Streetwise

Rated 5.0

“Please, officer, will you let me go if I start crying?”

Ryan Gosling plays a quietly charming, crazy bastard in director Nicolas Winding Refn’s alternately hypnotic and unnerving Drive. It’s one of the cinema year’s greatest stylistic triumphs, and further establishes Gosling as one of the bigger talents putting his pretty face in front of cameras for a living.

Gosling plays Driver. We never get his real name, and nobody calls him Driver in the movie. This is simply the name given to him on the cast list.

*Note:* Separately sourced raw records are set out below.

Simulation summary

the gas-phase dissociation ZrCl3(NHtBu) → ZrCl3 + NHtBu; ωB97M-V//ωB97X-D3(BJ) (remark: not checked against measurements); energy required to break the bond at T = 0 K: 4.15 eV
reaction FeF3(g) → FeF2(g) + F(g); B2GP-PLYP-D3(BJ)//ωB97X-D3(BJ) (remark: not checked against measurements); energy required to break the bond at T = 0 K: 3.36 eV
reaction SnCl2(NH3)(g) → SnCl(NH3)(g) + Cl(g); B2GP-PLYP-D3(BJ)//ωB97X-D3(BJ) (remark: not checked against measurements); energy required to break the bond at T = 0 K: 4.14 eV
gas-phase dissociation GaMe(tBu) → Ga(tBu) + CH3; CCSD(T)//ωB97X-D3(BJ) (remark: not checked against measurements); energy required to break the bond at T = 0 K: 1.43 eV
Task: estimate the GGA-PBE result for Ni2Au (space group #139) (spins ferromagnetic).
Answer: E_form 0.1 eV/atom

Simulation summary

Q: What does hybrid DFT (HSE06) give for Al on Si's site next to N on Si's site in diamond cubic Si [Fd-3m] (charge -1, spin 1/2, about Cs symmetry, nucleus: Si with 4 Si at 2.35 to 2.36 Å, 3.77 Å from the atom with the most spin) (remark: the isotropic part lacks core polarization)?
A: The weakest principal silicon-29 hyperfine coupling is -27.7 MHz, the ²⁹Si hyperfine parameter A_2 (principal values ordered by magnitude) is -29.0 MHz and the largest-magnitude principal value of the ²⁹Si hyperfine tensor is -38.6 MHz.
Computed values

Compound & Symmetry & Theory & Mean distance from Ac to its 7 nearest neighbours [Å] & Mean distance from Lu to its 7 nearest neighbours [Å] \\
\hline
Ac3LuO6 & Cm & PBEsol & 2.581 & 2.516 \\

Calculated properties

Calculations on Zn_Ru at the Σ5 (310)[001] STGB of CsCl-type RuAl (substituting on the most compressed Ru site, one solute atom per 0.84 nm²) with r2SCAN meta-GGA (remark: not checked against measurements) yield a segregation energy relative to a substitutional site in bulk RuAl (negative = favorable segregation) of 0.89 eV.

Calculated properties

At the optB86b-vdW level, a Cd(Sb) center (site 2 of 2) in CaSb (space group No. 189) (site fraction 1/18) (remark: doubtful: it includes the strain energy of another functional's geometry) shows a substitution energy E_sub of 0.85 eV. According to MS1, HfZr5GaBi2 (space group Amm2) has a V/N of 22.4 Å³/atom. According to DFT (PBEsol), Bi6O8S (space group No. 148) has a bulk modulus B of 33 GPa. At the HSE06 hybrid DFT level, TiIrCo (space group No. 194) shows a calculated energy band gap of 0.00 eV. According to PET-OMAD-S (machine-learned potential), the AgCuAu2Sn2 (010) surface (space group No. 67) (t_film = 13.3 Å) has an E_surf of 0.69 J/m². According to r2SCAN meta-GGA, an As(Se) center (site 1 of 2) in ordered CdS0.25Se0.75 (space group No. 31) (site fraction 1/12) has an a of 8.606 Å, a unit-cell parameter b of 7.376 Å, a c-axis lattice parameter of 7.036 Å, an average distance from the dopant site to its 4 nearest neighbors of 2.598 Å and a relative change in volume per atom of -0.136 %. According to r²SCAN+SOC, a Si(C) center in Ta3CN2 (space group No. 187) (x_Si = 25%) has a near-Fermi-level density of states (DOS, window half-width ≈ 0.4 eV) of 0.307 states/eV per atom. According to HISS, a (010)-cut slab of Bi5Sb7 (thickness ≈ 13 Å, indexed as {11-20} in the underlying hexagonal cell) has a calculated energy band gap of 0.36 eV. At the HSE12s level, the (001) surface of VAu8 (space group I4/mmm) (4.0 Å film) (remark: not the ground state) shows a net spin moment of 0.34 μB/atom. According to r²SCAN+SOC, a Pb(Ag) center (13-fold site) in Ag2Cu (space group No. 129) (site fraction 1/16) has a near-Fermi-level density of states (DOS, window half-width ≈ 0.4 eV) of 0.276 states/eV per atom. At the DD-RSH-CAM level, a P(O) center (site 1 of 2) in LuH2O2Cl (space group No. 62) (site fraction 1/16) (remark: doubtful) shows a calculated widest gap in the density of states around E_F of 2.992 eV. According to PET-OMat-S (machine-learned potential), Mg2Rh (space group P-62m) has an arithmetic mean of the Voigt and Reuss shear moduli of 31.31 GPa, a polycrystalline Young's modulus (Hill) of 82.95 GPa, an elastic stiffness constant C11 of 135.9 GPa, an elastic stiffness constant C12 of 63.10 GPa, an elastic stiffness constant C13 of 56.11 GPa and an elastic stiffness constant C33 of 98.79 GPa.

monoclinic Hf4Te5S3 (No. 8) by PET-MAD-S 1.6 (machine-learned potential) (remark: doubtful: it includes the strain energy of another functional's geometry) -> enthalpy of mixing ΔH_mix from the P-3m1 end members HfS2 and HfTe2 16.65 meV per atom
trigonal Hf2TeS3 (No. 164) by HSE06+D3(BJ) (remark: doubtful: it includes the strain energy of another functional's geometry) -> enthalpy of mixing ΔH_mix from the P-3m1 end members HfS2 and HfTe2 24.99 meV per atom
Calculated properties

Task: estimate the r2SCAN+rVV10 result for Zr_La in Ba2LaO6Ta in R-3 (1 out of 4) (remark: doubtful).
Answer: total magnetization of the cell 0.333 Bohr magnetons and largest atomic spin magnetic moment 0.062 Bohr magnetons

Task: estimate the GGA-PBEsol result for Li substituting for In in In2Si2O7 in C2/m (1 in 6).
Answer: total magnetization of the cell 2 Bohr magnetons and largest atomic spin magnetic moment 0.256 Bohr magnetons

Task: estimate the r2SCAN+rVV10 result for Sn_P (site 8 of 8) in gamma-MnP4 (1 out of 32).
Answer: total magnetization of the cell 0.968 Bohr magnetons and largest atomic spin magnetic moment 1.410 Bohr magnetons

Task: estimate the GGA-PBEsol result for Va_Ti⁰ (site 3 of 3) in ordered MgHf0.5Ti1.5O5 in Cm (48-atom supercell).
Answer: total magnetization of the cell 0.000 Bohr magnetons and largest atomic spin magnetic moment 0.553 Bohr magnetons

Task: estimate the r2SCAN+rVV10 result for Va_S⁰ (site 3 of 3) in ordered W0.5Mo0.5S1.5Te0.5 in R3m (24-atom supercell).
Answer: total magnetization of the cell 0.000 Bohr magnetons and largest atomic spin magnetic moment 0.000 Bohr magnetons

Task: estimate the r2SCANh result for Sr_La in double perovskite La2MgO6Zr (1 out of 8).
Answer: total magnetization of the cell 1 Bohr magnetons

Q: What does r²SCAN give for H_O in rock-salt BaO (1 out of 16) (remark: doubtful)?
A: The total magnetization of the cell is 0.000 Bohr magnetons and the largest atomic spin magnetic moment is 0.000 Bohr magnetons.

Q: What does WC give for Cd_Tl (next to 3 F and 3 O) in F3O3TeTl3 in R3 (1 out of 9)?
A: The total magnetization of the cell is 0.998 Bohr magnetons and the largest atomic spin magnetic moment is 0.170 Bohr magnetons.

First-principles data

## amorphous SiO<sub>2</sub> with 4.1×10¹⁴ OH/cm², reaction O-H* + O-SiH3* → (O)2SiH2* + H2 (later ligand exchange; following O-H* + SiH3(NiPr2) → O-SiH3* + HNiPr2; the grafted Si is bonded to one O of the surface), cell cross-section 1.45 nm² parallel to the surface
r2SCAN+rVV10 results
remark: one patch of a glass that a learned potential made
length of the new Si-O bond in the product: 1.65 Å
length of the new H-O bond in the product: 0.96 Å

## OH/H-terminated Si(100)-(2×1), one of each per dimer, with all OH groups on the same side of the dimer row, reaction O-H* + SiMe3(NMe2) → O-SiMe3* + HNMe2 (first ligand exchange), cell cross-section 1.18 nm² parallel to the surface
r2SCAN+rVV10 results
length of the new Si-O bond in the product: 1.66 Å

## bare (0001) surface of α-Al<sub>2</sub>O<sub>3</sub>, reaction SiMe3(NMe2) → SiMe3* + NMe2* (dissociative adsorption), cell cross-section 1.37 nm² parallel to the surface
r2SCAN+rVV10 results
length of the new Si-O bond in the product: 1.70 Å
length of the new N-Al bond in the product: 1.81 Å

## (2×1)-reconstructed Si<sub>0.5</sub>Ge<sub>0.5</sub>(100) surface with each dimer atom terminated by one hydrogen atom, etch step (*Ge)2(*GeH)Si(OH) + H2O(g) → (*Ge)2Si(OH)2 + *GeH2 (H2O breaking the Si-Ge dimer bond), fourfold-coordinated Si, initially 1.66 Å from O and 2.39/2.39/2.46 Å from its Ge neighbors, 2.46 Å bond dissociates, 1.22 nm² simulation cell
r2SCAN+rVV10 results
remark: one random arrangement of the alloy
length of the new Si-O bond in the product: 1.64 Å
length of the new Ge-H bond in the product: 1.52 Å

## β-Si3N4(0001) with 6.0 OH and 6.0 NH per nm², reaction OH* + AcOH → OAc* + H2O (AcOH = acetic acid), 1.50 nm² cell
r2SCAN+rVV10 results
remark: the slab has a lower form
length of the new Si-O bond in the product: 1.68 Å

## Cu2O(100) with 5.6 bridging OH per nm² (a model of copper's native oxide), reaction O-H* + Si(nPr)(OMe)3 → O-Si(nPr)(OMe)2* + MeOH (Si(nPr)(OMe)3 = trimethoxy(propyl)silane), 1.43 nm² cell
r2SCAN+rVV10 results
length of the new Si-O bond in the product: 1.62 Å

## amorphous InGaZnO<sub>4</sub> with 6.9×10¹⁴ OH/cm², reaction O-H* + SiMe3(NMe2) → O-SiMe3* + HNMe2 (first ligand exchange), cell cross-section 1.16 nm² parallel to the surface
r2SCAN+rVV10 results
remark: one patch of a glass that a learned potential made
length of the new Si-O bond in the product: 1.67 Å

## amorphous HfO<sub>2</sub> with 6.7 OH per 100 Å² of surface, reaction O-H* + SiH3Me → O-SiH2Me* + H2 (SiH3Me = methylsilane), cell footprint 1.19 nm²
r2SCAN+rVV10 results
remark: one patch of a glass that a learned potential made; other bonds change too
length of the new Si-O bond in the product: 1.68 Å

## 4H-SiC(0001) slab whose top-layer Si atoms are each capped with a single H, etch step (*C)3SiH + H2O(g) → (*C)2SiH(OH) + *CH (H2O breaking the Si-C back bond), computational cell spanning 0.98 nm² in the surface plane
r2SCAN+rVV10 results
remark: on the hexagonally stacked one of this polytype's two terraces
length of the new Si-O bond in the product: 1.66 Å
length of the new C-H bond in the product: 1.08 Å

## hydroxylated rutile SnO<sub>2</sub>(110) at terminal and bridging OH coverages of 4.7 and 4.7 per nm², reaction O-H* + SiMe3(NMe2) → O-SiMe3* + HNMe2 (first ligand exchange), cell cross-section 1.29 nm² parallel to the surface
r2SCAN+rVV10 results
remark: sensitive to the slab's thickness
length of the new Si-O bond in the product: 1.66 Å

First-principles data

At the WC level, LiVF4(100) (Cmmm) (slab thickness = 9.6 Å) shows a magnetic moment of 0.3 μB/atom.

(11-20) Cd$_{2}$SeTe surface (P3m1, No. 156), film thickness 4.4 Å; HSE06@PBE; ionization energy 6.23 eV
(010) TiRuO$_{4}$ surface (Cmmm, No. 65), film thickness 6.7 Å; PBE; average nearest-neighbor distance ⟨d$_{NN}$⟩ 1.890 angstrom; film thickness t from the outermost nuclear positions 6.062 angstrom; minimum distance between any two atoms 1.824 angstrom
wurtzite ZnTe (P63mc), under +1% of biaxial strain in the (0001) plane; HSE06@PBE; calculated largest eigenvalue gap in the neighborhood of the Fermi level 1.976 eV; calculated energy gap between occupied and unoccupied states 1.976 eV [measured: ZnTe (P63mc): band gap 2.3 eV (nanostructure, micro-photoluminescence of single nanowires at room temperature)]
SrPbSi$_{2}$O$_{6}$ (P4/mmm, No. 123); PBE; directionally averaged hole effective mass (harmonic mean) 0.685 m₀
Hf$_{2}$TiNb$_{3}$N$_{6}$ (P3m1, No. 156), neutral nitrogen vacancy (site 3 of 6), 48 atoms per supercell; PBE; mean density of states in a window of roughly ±0.4 eV centred on E$_{F}$ 0.378 states/eV per atom
Hg$_{2}$MnReO$_{6}$ (Fm-3m, No. 225); SevenNet-0 (machine-learned potential) (remark: not the ground state; doubtful: the cell and its end members may not have kept one structure); HgReO$_{3}$–HgMnO$_{3}$ mixing energy (Pm-3m endmembers as reference) -192.6 meV per atom
KMgAs (P6$_{3}$mc, No. 186); AM05; calculated largest eigenvalue gap in the neighborhood of the Fermi level 0.490 eV; calculated energy gap between occupied and unoccupied states 0.490 eV
Si$_{2}$SnGe (P31m, No. 157); r2SCAN+rVV10; highest phonon frequency at q = 0 for the cell used in the calculation 457.8 1/cm; SiGe–SiSn mixing energy (P-6m2 endmembers as reference) 12.80 meV per atom
monoclinic Cd₆TeSSe₄ (Cm); PBE; formation enthalpy -0.58 eV per atom
magnesium oxide (R-3m, No. 166), neutral lithium interstitial defect, -2.4% biaxial strain in the (111) plane, 32-atom supercell; r2SCAN (remark: doubtful); total spin magnetic moment of the cell 0.341 μ_B; largest single-site spin moment (m$_{max}$) 0.007 μ_B
HfZrNi$_{2}$Sn$_{2}$ (R3m, No. 160), neutral nickel vacancy (next to 1 Hf, 4 Sn and 3 Zr), 24-atom cell, chemical potentials of the pure elements; LDA; E$_{f}$ 2.26 eV
Mo2S2TeSe (P3m1), neutral Mo-on-Se antisite (site 2 of 2), 36-atom cell; rev-vdW-DF2; calculated energy gap between occupied and unoccupied states 0.000 eV
CsCl-type ruthenium monosilicide (Pm-3m, No. 221); PBE; formation enthalpy -0.63 eV per atom [measured: RuSi (phase not stated): formation enthalpy -84.5 kJ/mol (298 K)]
tetragonal Na₂PdI₂Br₄ (I4/mmm); LDA; volume 29.0 A^3/atom
(001) orthorhombic palladium monosilicide surface, film thickness 6.2 Å; PBE; mean density of states in a window of roughly ±0.2 eV centred on E$_{F}$ 0.470 states/eV per atom
SnGeO$_{4}$ (Pmn2$_{1}$, No. 31); PBE; formation enthalpy -1.56 eV per atom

Computed values

Hf₃S₂Te₄ in P3m1, #156; rev-vdW-DF2; density of states within about 0.2 eV of the Fermi level 0.240 states/eV per atom
ordered Cd₀.₅Zn₀.₅O in Pmmm, #47, external pressure of 8 GPa; HSE06+D3; volume 10.9 Å³ per atom
CaSc₂FeO₆ in R3̄, #148; LAK; magnetic moment 0.20 μB per atom
ordered CuAl₀.₅Ga₀.₅S₀.₅Se₁.₅ in P1, #1; TM; calculated band gap 0.92 eV
Na₂AlBO₄ in I4̄, #82; SevenNet-l3i5 (machine-learned potential); lowest optical phonon at the zone centre (negative if imaginary) 125.7 cm⁻¹
Fe₅B₂Si in I4/mcm, #140; BEEF-vdW; calculated band gap 0.00 eV; vs measured: band gap = 0 eV (metallic, no gap)
WNb₂S₆ in P6̄m2, #187; r2SCAN+D3(BJ); formation energy -1.15 eV per atom
CH₇P₇O₄ in Pc, #7, +1% isotropic strain within the (100) plane; r2SCAN+D3(BJ) (remark: doubtful); hole mass (harmonic mean over directions) 1.542 m_e
Sn₃WSe₈ in R3̄m, #166; rMS-RPBEl (remark: doubtful: the average over energy may be far from the value at the Fermi level itself, and can even change the other way); density of states within about 0.4 eV of the Fermi level 0.454 states/eV per atom
Be₃HgS₄ in P4̄3m, #215; GGA-PBEsol; bulk modulus 86 GPa
Si₅Sn in Cmmm, #65; OFR2; calculated band gap 0.00 eV
BaVAs₂O₈ in C2/m, #12; r2SCAN-L; magnetic moment 0.08 μB per atom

{"compound": "NdB3O6", "space_group": "C2/c, monoclinic", "system": "N substitutional on O (N_O), site 8f at 0.11 0.11 0.71", "method": "r2SCAN with HSE06 band edges", "remark": "4f levels left out", "transition level above valence band (0/-1) [eV]": 2.65, "transition level below conduction band (0/-1) [eV]": 4.73}
{"compound": "NiAs-type ScTe(10-10) surface", "system": "Te-terminated, with 2 Sc beneath", "method": "r2SCAN+rVV10", "work function [eV]": 3.77}
{"compound": "Hg2GeO4", "space_group": "Fddd, orthorhombic", "system": "Li substitutional on Hg (Li_Hg)", "method": "DD-RSH-CAM", "remark": "further charges may be stable", "transition level above valence band (+1/-1) [eV]": 1.34, "transition level below conduction band (+1/-1) [eV]": 1.84}
{"compound": "Y4Zr3O12", "space_group": "P-1", "system": "(001) surface, ending in 2 O over Zr, from the bulk band edges", "method": "r2SCAN", "ionization potential [eV]": 6.97}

{"compound": "indium phosphide (InP)", "space_group": "#216", "system": "ordered alloy formed by replacing 1 out of every 8 In atoms with C, neutral In7CP8 cell of symmetry F-43m, in shear on (111) along [11-2], other stresses relaxed", "method": "r2SCAN meta-GGA", "true shear stress (at 1.4% shear strain) [GPa]": 0.31, "true shear stress (at 3.5% shear strain) [GPa]": 0.75, "true shear stress (at 7% shear strain) [GPa]": 1.40, "true shear stress (at 10.5% shear strain) [GPa]": 1.93, "true shear stress (at 14% shear strain) [GPa]": 2.36, "true shear stress (at 17.5% shear strain) [GPa]": 2.65}
{"compound": "isolated neutral Fe–Se atom pair", "system": "lowest electronic state found", "method": "scalar-relativistic r2SCAN", "highest occupied orbital energy (0.25 Å apart) [eV]": -4.72, "highest occupied orbital energy (0.3 Å apart) [eV]": -4.94, "highest occupied orbital energy (0.35 Å apart) [eV]": -3.04, "highest occupied orbital energy (0.4 Å apart) [eV]": -2.24, "highest occupied orbital energy (0.45 Å apart) [eV]": -2.76, "highest occupied orbital energy (0.5 Å apart) [eV]": -2.85}
{"compound": "ruthenium aluminide (RuAl)", "space_group": "#221", "system": "(110) face", "method": "r2SCAN+rVV10//rev-vdW-DF2", "remark": "not checked against measurements", "surface energy [J/m2]": 2.73}
{"compound": "low-density a-InGaZnO4 model with ρ = 5.24 g·cm⁻³", "system": "O atom (bonded to 1 In and 2 Ga; 3.85 Å from the defect) at an O vacancy holding one H (charge +1; as H on metal; the missing O was bonded to 2 Ga and 2 Zn; nearest metals Ga at 1.8 Å, Ga at 1.9 Å, Zn at 2.6 Å, Zn at 3.3 Å and Zn at 3.6 Å)", "method": "HSE06 on r2SCAN geometries", "remark": "such values missed their lab check; a learned potential made the glass", "quadrupole coupling C_Q of ¹⁷O [MHz]": 5.31}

First-principles data

MACE-MPA-0 (machine-learned potential) gives Ca2MgPAs [Cmc21] a formation enthalpy of -1.07 eV atom⁻¹.
r2SCAN+SOC predicts that RbK2LaBr6 [R3, #146] has a formation enthalpy of -2.22 eV atom⁻¹.
DFT-PBEsol gives Y2ScInO [P4/mmm, #123] a formation enthalpy of -1.54 eV atom⁻¹.
MACE-MPA-0 (machine-learned potential) predicts that Lu2AuO2 [I4/mmm] (remark: doubtful: it relaxed to a cell whose proportions differ from the given one's by over 8%) has a formation enthalpy of -2.77 eV atom⁻¹.
GAM gives FeMoAl [P-3m1] (remark: not the ground state) a formation enthalpy of 0.00 eV atom⁻¹.
TM predicts that SrPtZn2 [R3m, #160] (remark: doubtful: it includes the strain energy of another functional's geometry) has a formation enthalpy of -0.43 eV atom⁻¹.
AM05 predicts that TiIr4Al3 [I4/mmm, #139] (remark: doubtful: it includes the strain energy of another functional's geometry) has a formation enthalpy of -0.93 eV atom⁻¹.
DFT (LDA) predicts that Ni6In2C [Fm-3m, #225] has a formation enthalpy of -0.19 eV atom⁻¹.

CoAlNO (space group Pmc21)
functional: LDA+U+SOC
remark: not the ground state
net magnetization: 0.75 μ_B/atom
DFT results

r2SCAN+SOC gives YPdGa (Pnma, No. 62) a N(E) within ~0.4 eV of E_F of 0.564 states/eV per atom.
HSE gives LuSc3Nb4Si4 (I4mm) a N(E) within ~0.4 eV of E_F of 0.632 states/eV per atom.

He’s called Driver because, well, he drives. He drives a lot. During the day, he’s a stunt driver for movies, willing to take insane risks for a quick buck. He also works part-time for auto mechanic friend Shannon (the invaluable Bryan Cranston) fixing cars.

At night, he’ll occasionally take a gig driving for robberies. In an early scene, Driver does just that, evading cops and police helicopters in such a brilliantly sneaky way that he must have prominent placement in every crime lord’s Rolodex.

On top of all this, he’s an aspiring racecar driver, with Shannon as his agent. The two procure a sponsorship from Bernie Rose (Albert Brooks), a cranky restaurant owner and former movie producer. This film provides Brooks with his best role in years, and arguably the best of his career. You’ve never seen him like this before, and you probably won’t see him like this again.

Driver lives a quiet existence in an apartment building, where single mom and waitress Irene (Carey Mulligan) raises her son while waiting for her husband, Standard (Oscar Isaac), to return from prison. Irene and Driver strike up a friendly, flirty relationship that includes Driver looking after the little boy. When Standard returns from prison, he senses something may’ve been going on with his wife and the new friend, but he’s a little too tired and beat down to make a big deal about it.

Circumstances lead to Driver getting involved in a pawnshop heist that goes horribly awry. Even more circumstances lead to Driver and Bernie in an unholy showdown that leads to shocking, even over-the-top violence.

Refn and his screenwriter Hossein Amini (working from a book by James Sallis) wisely tell us little about Driver’s background. Knowing too much about the man’s history would kill much of the film’s allure, perhaps even make it a bit routine. There’s plenty of mystery, but it’s easy to deduce that a lot of bad shit went down in his past life based on his ability to cave in a hitman’s head with his shoe.

The film features many stunning set pieces, including a sequence between Driver and Bernie’s cantankerous partner Nino (Ron Perlman) that plays out like the best kind of slasher film. Driver’s choice to wear a stunt mask during this scene had me thinking of Michael Myers in John Carpenter’s original Halloween.

Brooks’ character transformation is a true stunner. When Bernie finds his back up against the wall, a wholly unexpected facet of his personality comes to light. The man who made Lost in America and lent his voice to Finding Nemo proves he’s capable of very frightening things on movie screens.

Gosling is a gifted actor who can keep you rooting for his character, even when that character becomes completely unhinged. His portrayal goes into the soft-spoken psychopath hall of fame alongside Robert De Niro’s Travis Bickle.

Refn and Gosling plan to work together again. They have announced Only God Forgives, listed for probable release in 2012.

It will be interesting to see if these two could become something akin to De Niro and Scorsese with their future output. With Drive, the duo is off to a rather incredible start.